Surface temperature response to the major volcanic eruptions in multiple reanalysis data sets

Masatomo Fujiwara1, Patrick Martineau2, and Jonathon S. Wright3 Masatomo Fujiwara et al.
  • 1Faculty of Environmental Earth Science, Hokkaido University, Sapporo, 060-0810, Japan
  • 2Research Center for Advanced Science and Technology, The University of Tokyo, Tokyo, 153-8904, Japan
  • 3Department of Earth System Science, Tsinghua University, Beijing, 100084, China

Abstract. The global response of air temperature at 2 metre above the surface to the eruptions of Mount Agung in March 1963, El Chichón in April 1982, and Mount Pinatubo in June 1991 is investigated using 11 global atmospheric reanalysis data sets (JRA-55, JRA-25, MERRA-2, MERRA, ERA-Interim, ERA-40, CFSR, NCEP-NCAR R-1, 20CR version 2c, ERA-20C, and CERA-20C). Multiple linear regression (MLR) is applied to the monthly mean time series of temperature for two periods, 1980–2010 (for 10 reanalyses) and 1958–2001 (for six reanalyses), by considering explanatory factors of seasonal harmonics, linear trends, Quasi-Biennial Oscillation (QBO), solar cycle, tropical sea surface temperature (SST) variations in the Pacific, Indian, and Atlantic Oceans, and Arctic SST variations. Empirical orthogonal function (EOF) analysis is applied to these climatic indices to obtain a set of orthogonal indices to be used for the MLR. The residuals of the MLR are used to define the volcanic signals for the three eruptions separately. First, latitudinally averaged time series of the residuals are investigated and compared with the results from previous studies.
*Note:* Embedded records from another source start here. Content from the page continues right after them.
Compound & Space group & System & Method & Mean electron effective mass [electron masses] \\
\hline
Tl2O & No. 166 & nanosheet, 1-layer slab & r2SCAN+rVV10 & 0.13 \\
GaIn3Se3S & No. 8 & nanosheet, 1-layer slab & r2SCAN+D3(BJ) & 0.23 \\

Calculated properties

compound	symmetry	case	method	result	experiment
NdNi4Cu	Cmmm	-1.5% biaxial strain in the (001) plane	DFT-PBEsol	lattice parameter a 4.754 Å; b 8.342 Å; unit-cell edge length c 3.995 Å; ρ 9.278 g/cc; nearest-neighbor distance averaged over all atoms 2.449 Å; longest Nd–neighbour distance in the first coordination sphere 3.123 Å	-
La6UO12	R-3	-	DFT-PBEsol	lattice parameter a 10.39 Å; unit-cell edge length c 9.909 Å; ρ 6.796 g/cc; nearest-neighbor distance averaged over all atoms 2.251 Å	a = 10.468, c = 9.982 Å (diffraction)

Then, the geographical distribution of the response during the peak cooling period after each eruption is investigated. In general, different reanalyses show similar geographical patterns of the response, but with the largest differences in the polar regions. The Pinatubo response shows largest average cooling in the 60° N–60° S region among the three eruptions, with a peak cooling of 0.10–0.15 K. The El Chichón response shows slightly larger cooling in the NH than in the Southern Hemisphere (SH), while the Agung response shows larger cooling in the SH. These hemispheric differences are consistent with the distribution of stratospheric aerosol optical depth after these eruptions; however, the peak cooling after these two eruptions is comparable in magnitude to unexplained cooling events in other periods without volcanic influence. Other methods in which the MLR model is used with different sets of indices are also tested, and it is found that careful treatment of tropical SST variability is necessary to evaluate the surface response to volcanic eruptions in observations and reanalyses.

Masatomo Fujiwara et al.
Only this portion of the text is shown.